One of the things we consider key to the success of the experiment is giving each of the shows a unique voice so that, like Marvel's Avengers movies, the shows stand on their own before they meet for the big team-up.
So, what do we think will help Iron Fist get there?
One of the things that is gone from comics these days, with DC having done away with most of the second-generation heroes and Marvel having never been very comfortable with aging their characters, is a sense of continuity.
I'm not talking about continuity as in, "You need to know what happened in the previous storyline in order for this one to make sense." I'm talking about the kind of legacy heroes that made James Robinson's Starman, Geoff Johns's Justice Society and Mark Waid's Flash a delight to read.
The Iron Fist legacy has a lot of history behind it, and it would be nice to see some of that. Treat this like it's a martial arts film first, and a superhero show once he's been established and the fans are hooked in with the character and his mythology.
This one might be a long shot since, honestly, it sounds a lot like the mission statement that Zack Snyder put out there for Man of Steel, seeing it as a "first contact" story before it evolves into superheroics--but if they can swing it, this would enrich the character give him a sense of history that will be useful because as it stands now, the Marvel Cinematic Universe seems to be an awful lot of things happening in response to the emergence of superheroes. Suggesting that this stuff has been going on quietly, in the background, for decades or centuries? That could make Iron Fist one of the most interesting and unique characters Marvel has offered up yet.
Kick-ass action sequences
Iron First only really works if the action and fight choreography is top notch. The nice thing is, he doesn't have much in the way of "expensive" powers and abilities, and the premise that they'll be shooting all of these shows in the same neighborhood in New York means production costs should be amortized across the five seasons. That ought to help give each series one of two areas to really splurge and, in the case of Iron Fist, that sure as heck ought to be the martial arts. You want to make it look not only cool, but authentic, too. The last thing you want is to go into this thing saying that your character is one of the world's great kung-fu masters and then to have any karate instructor in the suburbs able to pick apart all the things he's doing wrong.
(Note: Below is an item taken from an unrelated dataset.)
16.61, 35.63], [2.74, 19.17, 33.17], [5.49, 16.65, 33.19], [5.49, 19.14, 33.57], [2.75, 16.4, 30.68], [0.0, 17.99, 29.13], [5.49, 9.07, 54.5], [2.75, 11.58, 53.94], [2.75, 14.1, 51.56], [0.01, 11.59, 51.43], [5.49, 14.1, 51.89], [2.75, 11.58, 48.85], [5.49, 14.1, 48.26], [2.75, 11.58, 45.36], [5.49, 9.07, 44.76], [5.49, 11.58, 42.24], [2.75, 14.1, 42.24], [2.75, 11.58, 42.24], [5.49, 14.1, 39.72], [2.74, 11.58, 39.13], [5.49, 9.07, 36.23], [2.75, 11.58, 35.63], [2.75, 14.04, 33.29], [-0.0, 11.48, 33.21], [-0.0, 14.07, 33.29], [2.75, 11.61, 30.63], [5.49, 13.83, 30.37], [5.49, 4.05, 54.5], [2.75, 6.56, 53.94], [2.75, 9.07, 51.56], [0.01, 6.56, 51.43], [5.49, 9.07, 51.89], [2.75, 6.56, 48.85], [5.49, 9.07, 48.26], [2.75, 6.56, 45.36], [5.49, 4.04, 44.76], [5.49, 6.56, 42.24], [2.75, 9.07, 42.24], [2.75, 6.56, 42.24], [5.49, 9.07, 39.72], [2.74, 6.56, 39.13], [5.49, 4.05, 36.23], [2.75, 6.56, 35.63], [2.75, 9.04, 33.19], [5.49, 6.56, 32.98], [5.49, 9.02, 33.59], [2.75, 6.7, 30.47], [-0.0, 9.48, 29.45], [5.49, 19.13, 54.5], [2.75, 1.53, 53.94], [2.75, 4.05, 51.56], [0.01, 1.53, 51.43], [5.49, 4.05, 51.89], [2.75, 1.53, 48.85], [5.49, 4.05, 48.26], [2.75, 1.53, 45.36], [5.49, 19.12, 44.76], [5.49, 1.53, 42.24], [2.75, 4.05, 42.24], [2.75, 1.53, 42.24], [5.49, 4.05, 39.72], [2.74, 1.53, 39.13], [5.49, 19.12, 36.23], [2.75, 1.53, 35.63], [2.75, 4.11, 33.27], [5.49, 1.57, 33.01], [5.49, 4.06, 33.56], [2.74, 1.76, 30.69], [0.0, 4.18, 29.33]], "largest_force_eV_per_A": 0.019}, "notes_on_the_results": {"known_limit": "Our DFT code often warns that a k-mesh, which is shifted off Γ, lacks the crystal's symmetry. For 107 bulk crystals with that warning, the HSE06 gaps were within 0.1 eV of VASP's. Its effect on the slabs is untested. ", "warnings": ["The slab of Ba₄Sb₂O carries a field, by which its levels are put 0.28 eV higher at the interface than in its middle. The values are less sure for that.", "In r²SCAN's narrower gaps the two crystals' bands overlap, so charge that passes between them may make the offsets too small.", "The joined cell has rearranged, moving an atom of Ba in Ba₄Sb₂O by 1.4 Å, and another search could end elsewhere.", "The crystals have begun to react or mix, and the values include that. These atoms have lost at least half of their shortest bonds to their own crystal, and are bonded to the other: 3 Ba of Ba₄Sb₂O (from O to O)."]}, "run_times": ["structure search with the learned potential PET-MAD and D3 (219 atoms): 498 s on 16 vCPUs (AMD EPYC).", "r²SCAN+rVV10 potentials and edges of a bulk crystal in our DFT code, 2 runs (5 to 7 atoms): 5 to 7 s each on 16 vCPUs (AMD EPYC).", "HSE06 band edges of a bulk crystal in our DFT code, 2 runs (5 to 7 atoms): 6 to 7 s each on 16 vCPUs (AMD EPYC).", "r²SCAN+rVV10 relaxation of a slab in our DFT code (219 atoms): 1,657 s on 60 vCPUs (Intel Xeon).", "r²SCAN+rVV10 single point of a slab in our DFT code (219 atoms): 329 s on 60 vCPUs (AMD EPYC).", "r²SCAN+rVV10 relaxation of a slab in our DFT code, 2 runs (84 to 135 atoms): 213 to 315 s each on 16 vCPUs (Intel Xeon).", "r²SCAN+rVV10 single point of a slab in our DFT code, 2 runs (84 to 135 atoms): 161 to 203 s each on 16 vCPUs (Intel Xeon)."]}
a co-reactant's own species don't crowd the precursor's, though in DFT's layers they do. Many windows rest on that, so a note gives rev-vdW-DF2's value with shared crowding where it differs. Each cycle has its own list of steps, whose choice can change a carbon-bearing precursor's growth hundreds of times, and decide whether there is any. A full layer can jam, since a step's products need their whole size in it, which can give a false lack of growth. Growth can be very sensitive to those sizes: making one residue 7% smaller cut one cycle's a hundredfold, and giving fragments that differ only in H their own sizes, in place of one, moved some onsets by over 200 K, in several functionals alike. Growth counts as the film's where it's near its composition, the precursor doesn't go on depositing with its residues, and no one foreign solid stays favoured, with over one atom a nm² of its foreign elements on the face, through all the doses (in unlimited growth, the precursor's). One usually is after some dose, so a real film may be impure. All four functionals put every checked deposition from a halide, a carbonyl or RuO4 too far uphill, by about half of its enthalpy's mean size, so a lack of growth, or etching, may be false even where they agree. This model missed our pass mark against published processes (70% of each outcome right, and temperatures within 50 K, better than guessing their median and 75% in order). So did an earlier version, whose cases guided its changes. It ran at its own doses, on flat faces, and is fitted to no case, but wasn't built blind to any. Growth counted, self-limited or not, at any temperature that the paper tried, unless one foreign solid stayed favoured. The figures are rev-vdW-DF2's. Its new cases are too few for a pass. Of 6 processes that grew the metal, it grew it in 3, but all of those are just old cases with one more dose. In 6 that grew an oxide or a nitride, it grew no metal, but nothing else either. For 7 precursors, its temperatures of decomposition were a mean 226 K from the published ones (43% of the absolute temperature; +162 K with its sign), or 123 K (24%; +37 K) if their carbon can become graphite, against 85 K for guessing their median. Many of the published ones are only upper bounds, and one is disputed. On the old cases, which are no test of the changes, it grew the metal in 19 of the 24 that did (RPBE in 4, and rev-vdW-DF2 in 1 if every adsorbate crowds every other), and wrongly in 3 of the 11 that didn't. It was off by 78 K (16%; +58 K) in 18 lowest reported temperatures of growth, against 47 K for guessing, and by 267 K (50%; +255 K) in 8 of decomposition, or 126 K (24%; +37 K) with graphite, against 86 K. Temperatures outside 50 to 650 °C count as those ends, and without graphite 9 of the 15 precursors didn't decompose below 650 °C. Most of the processes that grew the metal burn the ligands of Ru, Rh or Ir, and none confirms the model's growth from a chloride, or of a silicide or an aluminide."], "members": [{"member": "NiSi(111)", "note": "With shared crowding, 125 K. Any metal from the precursor by itself grows at this compound face's rates, though it would soon cover the face, so such growth may be false. The precursor's carbon has no sink in the model's main runs, so any that stays shuts the face, and limits the growth by assumption. A lack of deposition by the precursor alone, or a window's upper end, is therefore no sign that it's stable. In the other limit, if its carbon can also become graphite with no barrier, which may be too easy, the precursor alone first goes on depositing at 250 °C in rev-vdW-DF2. Only bare C atoms and chains become graphite, so any other fragments can jam the face, and delay that by over 100 K. In rev-vdW-DF2 at 275 to 400 °C a dose converts or removes nearly all of the main solid in the one layer within reach, so with a deeper reach it might go on.", "rev-vdW-DF2": 0.0, "r²SCAN+rVV10": 0.0, "optB88-vdW": 0.0, "RPBE": 0.0}, {"member": "NiSi₂(111)", "note": "With shared crowding, 25 K. Any metal from the precursor by itself grows at this compound face's rates, though it would soon cover the face, so such growth may be false. The precursor's carbon has no sink in the model's main runs, so any that stays shuts the face, and limits the growth by assumption. A lack of deposition by the precursor alone, or a window's upper end, is therefore no sign that it's stable. In the other limit, if its carbon can also become graphite with no barrier, which may be too easy, the precursor alone first goes on depositing at 250 °C in rev-vdW-DF2. Only bare C atoms and chains become graphite, so any other fragments can jam the face, and delay that by over 100 K. Near or below the simulated amounts of Ni*, DFT's layers rebuild the face or react, so their saturation is unsure, and a real face may go on reacting.", "rev-vdW-DF2": 0.0, "r²SCAN+rVV10": 0.0, "optB88-vdW": 0.0, "RPBE": 0.0}, {"member": "δ-Ni₂Si(100)", "note": "Any metal from the precursor by itself grows at this compound face's rates, though it would soon cover the face, so such growth may be false. The precursor's carbon has no sink in the model's main runs, so any that stays shuts the face, and limits the growth by assumption. A lack of deposition by the precursor alone, or a window's upper end, is therefore no sign that it's stable. In the other limit, if its carbon can also become graphite with no barrier, which may be too easy, the precursor alone first goes on depositing at 50 °C in rev-vdW-DF2. Only bare C atoms and chains become graphite, so any other fragments can jam the face, and delay that by over 100 K. Near or below the simulated amounts of Si*, DFT's layers rebuild the face or react, so their saturation is unsure, and a real face may go on reacting.", "rev-vdW-DF2": 0.0, "r²SCAN+rVV10": 0.0, "optB88-vdW": 0.0, "RPBE": 0.0}], "agreement": {"margin": 25.0, "all methods but RPBE": {"on_each_member's_sign": {"agree": 0, "disagree": 0, "too_close_to_tell": 3}, "on_each_pair's_order": {"agree": 0, "disagree": 0, "too_close_to_tell": 3}}, "all methods": {"on_each_member's_sign": {"agree": 0, "disagree": 0, "too_close_to_tell": 3}, "on_each_pair's_order": {"agree": 0, "disagree": 0, "too_close_to_tell": 3}}, "r²SCAN+rVV10 against rev-vdW-DF2": {"on_each_member's_sign": {"agree": 0, "disagree": 0, "too_close_to_tell": 3}, "on_each_pair's_order": {"agree": 0, "disagree": 0, "too_close_to_tell": 3}, "mean_difference": 0.0, "mean_absolute_difference_as_percent_of_the_mean_size": null, "mean_absolute_difference_in_changes_between_members_as_percent_of_their_mean_size": null}, "optB88-vdW against rev-vdW-DF2": {"on_each_member's_sign": {"agree": 0, "disagree": 0, "too_close_to_tell": 3}, "on_each_pair's_order": {"agree": 0, "disagree": 0, "too_close_to_tell": 3}, "mean_difference": 0.0, "mean_absolute_difference_as_percent_of_the_mean_size": null, "mean_absolute_difference_in_changes_between_members_as_percent_of_their_mean_size": null}, "RPBE against rev-vdW-DF2": {"on_each_member's_sign": {"agree": 0, "disagree": 0, "too_close_to_tell": 3}, "on_each_pair's_order": {"agree": 0, "disagree": 0, "too_close_to_tell": 3}, "mean_difference": 0.0, "mean_absolute_difference_as_percent_of_the_mean_size": null, "mean_absolute_difference_in_changes_between_members_as_percent_of_their_mean_size": null}}}]}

That would be like making a show about S.H.I.E.L.D. and having Jim Steranko trash it on the Internet.
Resist the urge to change his race
With Jessica Jones and Luke Cage, Marvel will finally have addressed concerns about a lack of women and nonwhite superheroes in their lineup. Will it be tempting to make their world-famous and supremely talented martial artist into someone of Asian descent? Newsarama seems to think so. Like them, though, we hope they don't. Not only would it be nice to see the classic Luke Cage and Iron Fist sharing the screen before they did anything too daring with it, but changing a character like Iron Fist into a person of color just to fit preconceptions about martial artists is actually a bit on the quietly, subtlely racist side in and of itself.
It should be noted that this is one of those special cases; we actually don't particularly object to changing a character's race if the best actor gets the gig as a result. Still, in this particular instance it would be nice to see them not make a change that has the opposite of its intended effect...!
Oh, yeah--and we want to see him join up with Luke Cage, possibly as Heroes for Hire, but certainly in a partnership capacity, before we ever see the full team come together. These two characters have a long and exciting history together, and it shouldn't be lost entirely in the rush to throw everyone into a team at once.
Of course, Captain America: The Winter Soldier will keep the Cap/Falcon partnership intact so, assuming that dynamic works well onscreen and resonates with fans, Marvel will probably be looking for more obvious candidates to do that with anyway.
Yeah, we're still rooting for The Immortal Iron Fist.
And keeping some of the Fraction/Brubaker stuff from the comics wouldn't hurt either.